Investigations on magnetoelectric response in binary ferroelectric {0.94Na0.5Bi0.5TiO3 (NBT)-0.06Ba0.85Sr0.15Zr0.1Ti0.9O3 (BSZT)}-ferrimagnetic (NiFe2O4) particulate composites

Novel kind lead-free 0–3 type particulate composites of binary ferroelectric and magnetostrictive phase having molar ratio of (1 − x){0.94Na0.5Bi0.5TiO3 (NBT)-0.06Ba0.85Sr0.15Zr0.1Ti0.9O3 (BSZT)} − (x) Ni0.7Zn0.3Fe2O4 (NZFO) [x = 0, 0.1, 0.3, 0.5 & 1] have been investigated.
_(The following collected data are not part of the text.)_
Relaxed structures from a DFT study of CO adsorbed on bare GaAs(110)

They can include metastable forms and reference structures, such as a clean host or a free molecule. Learned potentials proposed many of the starting structures, and made any amorphous part.

A slab (As30CGa30O), relaxed in r2SCAN+rVV10 with the first 24 atoms held:
62
Lattice="11.9803 0 0 0 11.2952 0 0 0 25" pbc="T T F"
As 1.997 1.584 5
As 5.99 1.583 5.001
As 9.984 1.584 5
As 1.997 7.231 5
As 5.99 7.231 5
As 9.984 7.231 5
Ga 0 0.397 5.671
Ga 3.993 0.396 5.671
Ga 7.987 0.396 5.671
Ga 0 6.044 5.671
Ga 3.993 6.044 5.671
Ga 7.987 6.044 5.671
Ga 1.996 2.787 7.159
Ga 5.99 2.787 7.159
Ga 9.984 2.787 7.159
As 0 4.211 7.239
As 3.993 4.21 7.239
As 7.987 4.21 7.239
Ga 1.997 8.434 7.158
Ga 5.99 8.434 7.159
Ga 9.984 8.434 7.158
As 0 9.858 7.238
As 3.994 9.858 7.238
As 7.987 9.858 7.238
Ga -0.001 -0.001 9.233
Ga 3.993 0.005 9.224
Ga 7.988 0 9.233
As 1.995 1.434 9.232
As 5.992 1.434 9.232
As 9.984 1.436 9.234
Ga -0.001 5.643 9.235
Ga 3.993 5.637 9.238
Ga 7.988 5.643 9.234
As 1.997 7.074 9.228
As 5.99 7.073 9.228
As 9.983 7.079 9.232
As 0.007 4.212 11.233
As 3.993 4.199 11.234
As 7.98 4.212 11.233
As 0.002 9.86 11.228
As 3.993 9.864 11.191
As 7.985 9.86 11.228
Ga 1.996 2.772 11.315
Ga 5.991 2.772 11.316
Ga 9.984 2.797 11.305
Ga 2.004 8.44 11.287
Ga 5.983 8.44 11.287
Ga 9.984 8.441 11.298
Ga 7.989 0.398 12.8
Ga 11.978 0.398 12.799
Ga 3.993 6.044 12.786
Ga 7.99 6.056 12.79
Ga 11.977 6.056 12.79
Ga 3.993 0.262 12.92
As 1.996 1.576 13.467
As 5.991 1.575 13.467
As 9.983 1.59 13.461
As 2.002 7.242 13.452
As 5.985 7.242 13.452
As 9.984 7.245 13.464
C 3.985 10.34 14.721
O 3.977 9.962 15.781
Relaxed structures: Na4Br3Cl

Hydrostatic pressure was applied to Na4Br3Cl. The atoms and the lattice relaxed at each pressure.

Na4Br3Cl (Pm-3m), relaxed in BLYP (SIESTA):
{"group": "Pm-3m", "cell": {"a": 6.066}, "sites": [["Br", "3c", 0, 0.5, 0.5], ["Cl", "1a", 0, 0, 0], ["Na", "1b", 0.5, 0.5, 0.5], ["Na", "3d", 0, 0, 0.5]]}

Na4Br3Cl (Pm-3m), at 0.5 GPa, relaxed in PBEsol (Quantum ESPRESSO):
{"group": "Pm-3m", "cell": {"a": 5.82}, "sites": [["Br", "3c", 0, 0.5, 0.5], ["Cl", "1a", 0, 0, 0], ["Na", "1b", 0.5, 0.5, 0.5], ["Na", "3d", 0, 0, 0.5]]}

Na4Br3Cl (Pm-3m), at 0.5 GPa, relaxed in rev-vdW-DF2 (VASP):
{"group": "Pm-3m", "cell": {"a": 5.82}, "sites": [["Br", "3c", 0, 0.5, 0.5], ["Cl", "1a", 0, 0, 0], ["Na", "1b", 0.5, 0.5, 0.5], ["Na", "3d", 0, 0, 0.5]]}

Na4Br3Cl (Pm-3m), at 0.5 GPa, relaxed in BLYP (SIESTA):
{"group": "Pm-3m", "cell": {"a": 6.01}, "sites": [["Br", "3c", 0, 0.5, 0.5], ["Cl", "1a", 0, 0, 0], ["Na", "1b", 0.5, 0.5, 0.5], ["Na", "3d", 0, 0, 0.5]]}

Na4Br3Cl (Pm-3m), at 1 GPa, relaxed in PBEsol (Quantum ESPRESSO):
{"group": "Pm-3m", "cell": {"a": 5.782}, "sites": [["Br", "3c", 0, 0.5, 0.5], ["Cl", "1a", 0, 0, 0], ["Na", "1b", 0.5, 0.5, 0.5], ["Na", "3d", 0, 0, 0.5]]}

Na4Br3Cl (Pm-3m), at 1 GPa, relaxed in rev-vdW-DF2 (VASP):
{"group": "Pm-3m", "cell": {"a": 5.784}, "sites": [["Br", "3c", 0, 0.5, 0.5], ["Cl", "1a", 0, 0, 0], ["Na", "1b", 0.5, 0.5, 0.5], ["Na", "3d", 0, 0, 0.5]]}

Na4Br3Cl (Pm-3m), at 1 GPa, relaxed in BLYP (SIESTA):
{"group": "Pm-3m", "cell": {"a": 5.966}, "sites": [["Br", "3c", 0, 0.5, 0.5], ["Cl", "1a", 0, 0, 0], ["Na", "1b", 0.5, 0.5, 0.5], ["Na", "3d", 0, 0, 0.5]]}

Na4Br3Cl (Pm-3m), at 1.5 GPa, relaxed in PBEsol (Quantum ESPRESSO):
{"group": "Pm-3m", "cell": {"a": 5.749}, "sites": [["Br", "3c", 0, 0.5, 0.5], ["Cl", "1a", 0, 0, 0], ["Na", "1b", 0.5, 0.5, 0.5], ["Na", "3d", 0, 0, 0.5]]}

Na4Br3Cl (Pm-3m), at 1.5 GPa, relaxed in rev-vdW-DF2 (VASP):
{"group": "Pm-3m", "cell": {"a": 5.75}, "sites": [["Br", "3c", 0, 0.5, 0.5], ["Cl", "1a", 0, 0, 0], ["Na", "1b", 0.5, 0.5, 0.5], ["Na", "3d", 0, 0, 0.5]]}

Na4Br3Cl (Pm-3m), at 1.5 GPa, relaxed in BLYP (SIESTA):
{"group": "Pm-3m", "cell": {"a": 5.925}, "sites": [["Br", "3c", 0, 0.5, 0.5], ["Cl", "1a", 0, 0, 0], ["Na", "1b", 0.5, 0.5, 0.5], ["Na", "3d", 0, 0, 0.5]]}

Na4Br3Cl (Pm-3m), at 2 GPa, relaxed in PBEsol (Quantum ESPRESSO):
{"group": "Pm-3m", "cell": {"a": 5.717}, "sites": [["Br", "3c", 0, 0.5, 0.5], ["Cl", "1a", 0, 0, 0], ["Na", "1b", 0.5, 0.5, 0.5], ["Na", "3d", 0, 0, 0.5]]}

Na4Br3Cl (Pm-3m), at 2 GPa, relaxed in rev-vdW-DF2 (VASP):
{"group": "Pm-3m", "cell": {"a": 5.72}, "sites": [["Br", "3c", 0, 0.5, 0.5], ["Cl", "1a", 0, 0, 0], ["Na", "1b", 0.5, 0.5, 0.5], ["Na", "3d", 0, 0, 0.5]]}

Na4Br3Cl (Pm-3m), at 2 GPa, relaxed in BLYP (SIESTA):
{"group": "Pm-3m", "cell": {"a": 5.886}, "sites": [["Br", "3c", 0, 0.5, 0.5], ["Cl", "1a", 0, 0, 0], ["Na", "1b", 0.5, 0.5, 0.5], ["Na", "3d", 0, 0, 0.5]]}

To probe the magnetoelectric response of the (1 − x)(0.94NBT-0.06BSZT−(x)NZFO composites, structural, morphological and magnetoelectric properties were systematically studied. Scanning electron microscopy (SEM) shows the ferrimagnetic phase (NZFO) distribution in the binary ferroelectric, NB (0.94NBT-0.06BSZT) matrix with different micro-structural symmetry. With increasing ferrimagnetic content, the room temperature dielectric study shows an increase in relative permittivity as well as an increase in dielectric loss. The occurrence of spontaneous polarization in all composites is conclusively demonstrated by polarization with respect to electric field (P–E) loops. The M–H curve at room temperature demonstrates the emergence of ferromagnetic long-range ordering as ferrite concentration increases. The magneto-dielectric and magneto-electric characterization techniques have been used as sensitive probing tools to evaluate the degree of magnetoelectric coupling in (1 − x)(0.94NBT-0.06BSZT − (x)NZFO composites. Magneto-dielectric (MD %) shows the maximum 1.81% change at 1 kHz along with high values of magneto-electric coupling coefficients α ~ 366 μV/cm Oe for 50{0.94NBT-0.06BSZT} − 50NZFO composite. These lead-free environmentally friendly ME particulate composites may provide an opportunity for the miniaturization of future ME devices.